In the meantime, the world kept spinning, and the landscape surrounding (and heavily influenced by) Joji has shifted. New monarchs of sad-boy music have been crowned and dethroned as the electronic lo-fi pop space grew oversaturated with the likes of Artemas and sombr and the genre itself drifted from teenage bedrooms into TikTok feeds. In this new context, a Joji drop almost felt like a peculiar time capsule straight from youthful solitude — the one you tiptoe around for a second too long, not quite sure how to approach the encounter with the iPod playlist-shaped past.

But nostalgia is a fragile currency and, in a strange relief, Joji’s first new release sounds nothing like his older work. Assertive and mature like a gut punch, yet vulnerable in the sense of decay rather than gentleness, “Pixelated Kisses” expresses itself like an opening of a new sonic era, still hallmarked with the signature breathiness of a man perpetually unsure if he is allowed to speak — a quality that resonated so universally with young adults all around the world. The absence of any deeper compositional ambition on this track, however, is almost remarkable. “Pixelated Kisses” offers little beyond a gritty, catchy, but ultimately repetitive loop of sound and about four new lines of poetry. There’s a quiet greed to it, too; a reminder that music is still a business: the track’s runtime, not even reaching two minutes, makes it the ultimate replay bait, artificially scoring twice as many streams as a full-length composition would get. 

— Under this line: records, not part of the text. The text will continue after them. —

A fitted model's guesses for known or invented materials (not calculations)

* a-Zr₀.₅₂Si₀.₄₈Ox: ML-r2SCAN (remark: a learned potential made the glass) static relative permittivity 11
* a-Al₀.₆La₀.₁₆Zr₀.₁₄Ti₀.₁O₁.₆₂: ML-r2SCAN (remark: a learned potential made the glass) static relative permittivity 15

Estimates from a network trained on simulations for materials that may not exist (not simulated directly):

compound	functional	remark	result
Ga$_{0.7}$La$_{0.3}$O$_{0.91}$N$_{0.39}$ deposited on GaN	ML-r²SCAN with hybrid band edges	a learned potential made the glass; this method failed a lab check	conduction band discontinuity (Ga$_{0.7}$La$_{0.3}$O$_{0.91}$N$_{0.39}$ relative to GaN) 0.68 eV
amorphous Sc0.8B0.2O1.5 on GaN	ML-r²SCAN with hybrid band edges	a learned potential made the glass; this method failed a lab check	conduction band discontinuity (Sc$_{0.8}$B$_{0.2}$O$_{1.5}$ relative to GaN) 2.17 eV
Hf$_{0.8}$Ge$_{0.2}$O$_2$ deposited on 4H-SiC	ML-r²SCAN with hybrid band edges	a learned potential made the glass; this method failed a lab check	conduction band discontinuity (Hf$_{0.8}$Ge$_{0.2}$O$_2$ relative to 4H-SiC) 0.89 eV
B$_2$Mg$_2$O$_5$ deposited on 4H-SiC	ML-r²SCAN with hybrid band edges	a learned potential made the glass; this method failed a lab check	conduction band discontinuity (B$_2$Mg$_2$O$_5$ relative to 4H-SiC) 1.59 eV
Q: What does ML-r²SCAN give for orthorhombic K3NaSn6O14 (space group Pnma)?
A: The shear modulus of elasticity is 43 GPa.

Q: What does ML-r²SCAN give for tetragonal Sr7ZnSn8O24 (space group P-4m2)?
A: The static dielectric constant is 20.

ML estimates for real and hypothetical materials (not simulated directly)

ML-r2SCAN run on Ti20Sn2C10N3 (space group I-42m) finished: ε″ (interband, 0.5 eV) = 59
ML-r2SCAN run on intermetallic Mg8Ir4Ag (space group Fd-3m) finished: ε″ (interband, 0.5 eV) = 78
ML-r2SCAN run on ordered Sr0.5Ca0.5ReSn2 (space group Amm2) finished: ε″ (interband, 0.5 eV) = 37.3
ML-r2SCAN run on intermetallic Sc2In17 (space group R-3m) finished: ε″ (interband, 0.5 eV) = 202
ML-r2SCAN run on lead platinum silicide Pb5Pt6Si (space group Immm) finished: ε″ (interband, 0.5 eV) = 80
ML-r2SCAN run on La6Y10V3Si10P6 (space group P-3m1) finished: ε″ (interband, 0.5 eV) = 24.3
ML-r2SCAN run on Pr5AgPd2N39 (space group Pmn21) finished: ε″ (interband, 0.5 eV) = 5.9
ML-r2SCAN run on CoPdBi2 (space group Pm) finished: ε″ (interband, 0.5 eV) = 68
ML-r2SCAN run on Zr2TiZn3FeTe5 (space group Pmm2) finished: ε″ (interband, 0.5 eV) = 15.5
ML-r2SCAN run on intermetallic La3RhAl3Bi2 (space group P-62m) finished: ε″ (interband, 0.5 eV) = 17.6
ML-r2SCAN run on intermetallic Sc3Zn (space group Immm) finished: ε″ (interband, 0.5 eV) = 50
ML-r2SCAN run on intermetallic Ti8FeAg3 (space group P4/mmm) finished: ε″ (interband, 0.5 eV) = 46
ML-r2SCAN run on zirconium platinum germanide ZrPt7Ge2 (space group I4/mmm) finished: ε″ (interband, 0.5 eV) = 25.7
ML-r2SCAN run on ZrNbC (space group Pmmn) finished: ε″ (interband, 0.5 eV) = 43.6
ML-r2SCAN run on La2RuZn (space group P21/m) finished: ε″ (interband, 0.5 eV) = 71
ML-r2SCAN run on intermetallic Mg14RuPt (space group Cmmm) finished: ε″ (interband, 0.5 eV) = 106
ML-r2SCAN run on titanium zinc carbide Ti3ZnC4 (space group I4/mmm) finished: ε″ (interband, 0.5 eV) = 40.3
ML-r2SCAN run on intermetallic YbPd (space group Pnma) finished: ε″ (interband, 0.5 eV) = 68
ML-r2SCAN run on Ca4SiAgAs6Au8 (space group Pm) finished: ε″ (interband, 0.5 eV) = 30.2
ML-r2SCAN run on Si2Ni5Ir6Pd3 (space group Cmm2) finished: ε″ (interband, 0.5 eV) = 149
ML-r2SCAN run on CoZnTl (space group P4mm) finished: ε″ (interband, 0.5 eV) = 53
ML-r2SCAN run on Sr2Pt2GaMg (space group P4mm) finished: ε″ (interband, 0.5 eV) = 42.0
ML-r2SCAN run on intermetallic Cu5Au (space group C2/m) finished: ε″ (interband, 0.5 eV) = 40.8
ML-r²SCAN+rVV10 run on neodymium magnesium sulfide Nd6MgS8 (space group Fm-3m) finished: ε″ (interband, 0.5 eV) = 7.2
ML-r2SCAN run on EuPd4F12 (space group Im-3) finished: ε″ (interband, 0.5 eV) = 4.7
ML-r2SCAN run on Ti10Cu3Sb3 (space group P-62m) finished: ε″ (interband, 0.5 eV) = 55
ML-r2SCAN run on intermetallic Ce8In2Ga (space group C2/m) finished: ε″ (interband, 0.5 eV) = 87
ML-r²SCAN+rVV10 run on yttrium silver selenide Y6AgSe5 (space group C2/m) finished: ε″ (interband, 0.5 eV) = 41.4
ML-r2SCAN run on Ta6TeN (space group P-31c) finished: ε″ (interband, 0.5 eV) = 64
ML-r2SCAN run on intermetallic Ba2Au6NbGa (space group R-3m) finished: ε″ (interband, 0.5 eV) = 55
ML-r²SCAN+rVV10 run on ordered NdSb0.8As0.2 (space group P4_1) finished: ε″ (interband, 0.5 eV) = 6.6
ML-r2SCAN run on intermetallic ZrAu4In (space group Cmmm) finished: ε″ (interband, 0.5 eV) = 19.7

Estimates, from a fitted model

Slide 4: K3Na3Th2S7 (#60) at a glance
ML-estimated volume per atom V₀: 26.1 Å³

Slide 4: Pu0.92La0.08O2 at a glance
ML-estimated volume per atom V₀: 13.18 Å³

Machine-learning estimates for materials that may not exist (not calculations)

BaMg₃GeN₄ in P-1, C-on-N substitution; ML-DFT-HSE06 (remark: further charges may be stable); E(+1/0) - E_VBM 0.58 eV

# A fitted model's guesses for possibly hypothetical materials (not first-principles results)

Calculations on Sr3AgRh2 (No. 65) with ML-r2SCAN yield an imaginary part of the interband dielectric function at 1.5 eV of 20.1. With ML-r2SCAN+rVV10, we obtain for Cu6BC5N2 (No. 156) an imaginary part of the interband dielectric function at 1.5 eV of 5.81. With ML-r2SCAN, we obtain for Ti13VN13 (No. 160) an imaginary part of the interband dielectric function at 1.5 eV of 21.4. Calculations on BaGa8 (No. 2) with ML-r2SCAN yield an imaginary part of the interband dielectric function at 1.5 eV of 42.7.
ML estimates for known or invented materials (not first-principles results).

When monoclinic MgMoS₄ (C2/m) is calculated with ML-HSE, the estimated lowest direct bandgap including spin-orbit interaction is 0.9 eV.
Estimates, from a fitted model

Columns: ML-estimated C12 [GPa]; ML-estimated melting point [K]; ML-estimated Debye temperature Θ_D [K]; ML-estimated formation enthalpy [eV/at.]; ML-estimated Young modulus [GPa]
Au0.95Rh0.05 = 157 1283 170 0.04 82
hexagonal Er₀.₉Yb₀.₁Si₁.₆₇ (P6/mmm) = 56 1767 350 -0.67 133
Mo₈S = 180 2189 360 -0.12 259
AlNiPt2 = 178 1702 320 -0.67 237
tetragonal EuRh₈Ti₄ (I4/mmm) = 130 1790 320 -0.70 190
LaNiFe₃Sn = 77 1415 280 -0.26 108
MnSi₂ = 71 1498 730 -0.28 291
Zr₁₀.₃Fe₂.₇ = 77 1423 270 -0.13 97
ZrCr₂O₈ = 46.1 1190 370 -2.19 72
LaInNi4 = 100 1423 290 -0.38 124
Cd₂Ge = 38.1 711 230 0.01 66
Fe₈₅Al₁₅ = 103 1571 440 -0.11 192
Li₃N₀.₉₆O₀.₀₄ = 36.1 1076 680 -0.46 82
Mo₀.₆W₀.₄ = 182 2952 420 -0.04 361
La5LiO8 = 89 2178 370 -3.55 138
Cs₆Ag₅Bi₃Au₂F₂₆ = 30.3 785 170 -2.04 33.8
tetragonal BaBrCl (P4/nmm) = 19.3 1117 200 -2.83 36.4
NaCeTe₂ = 16.2 1476 170 -1.57 40.2
DyFe₁₀Ti₂ = 84 1579 400 -0.15 181
MgPtF6 = 4.02 952 320 -2.36 66
Mn₃Sc₂(GeO₄)₃ = 113 1763 540 -2.54 170
ErYb₂ = 16.3 1184 130 -0.04 30.3
Er₃Si₅ = 55 1746 390 -0.67 150
Tb0.6Ho0.4Rh2 (Fd-3m) = 124 1962 270 -0.72 168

The same philosophy unfurls further on the second release of this era, “If It Only Gets Better” — an almost-ambient snippet of soft instrumentals drifting in space for a minute and eight seconds, blissfully unanchored by a beginning, an ending or the very notion of a chorus. If it packs a bite, it’s the soft and sleepy kind, too discernible to be fully overlooked yet not quite developed enough to warrant a closer inspection. Taken together, the two singles resonate more as album teasers and less as songs, leaving the listener wondering whether the decision-making behind them is rooted in clever design or something more akin to laziness. 

But if “Pixelated Kisses” reads like a fresh current and “If It Only Gets Better” lingers in the liminal filler space, neither elevating nor drowning the upcoming record, the third single, “Past Won’t Leave My Bed,” lands squarely in the unsettlingly familiar territory. It’s the only track of this rollout that could pass as a full-length song, and yet, somehow, the least interesting. The energy that once felt introspective now rings recycled: the same stuttering melancholy shrouded in the same mid-tempo haze, but without the bent-but-unbroken backbone of feeling that made Joji’s earlier work ache. This release cycle, having started with an imperfect but confident step forward, slipped into a muted decrescendo long before the full album had a chance to face the world. It is, however, unclear what would stand better as the first post-hiatus release: a collection of snippets optimized for short-form content or a mixed bag of old emotions pacing the same room, still hoping to sound profound. Across his three new singles, Joji tries to offer bite-sized samples of both — and none of them quite land. 

While one is allowed a dose of cautious optimism, the recently announced runtime of the upcoming record hints at more of the same. Clocking in at 45 minutes that somehow manage to contain 21 vacuum-packed tracks, the album promises to be compact — perhaps too compact for a post-hiatus long-play with ambitions to fulfill. It’s true that music does not operate in a rule-driven space and not every record needs to compete for a Guinness record in duration, but it seems that Joji, while breaking away from the shackles of radio replayability, voluntarily situates himself in a digital purgatory of soundtracks for YouTube shorts. Is becoming background music to an attention economy an inevitability for a 21st-century artist, or does it sometimes take the shape of a personal and voluntarily made choice? For Joji, joining the digital fatigue war on the side of digital fatigue seems to be the answer.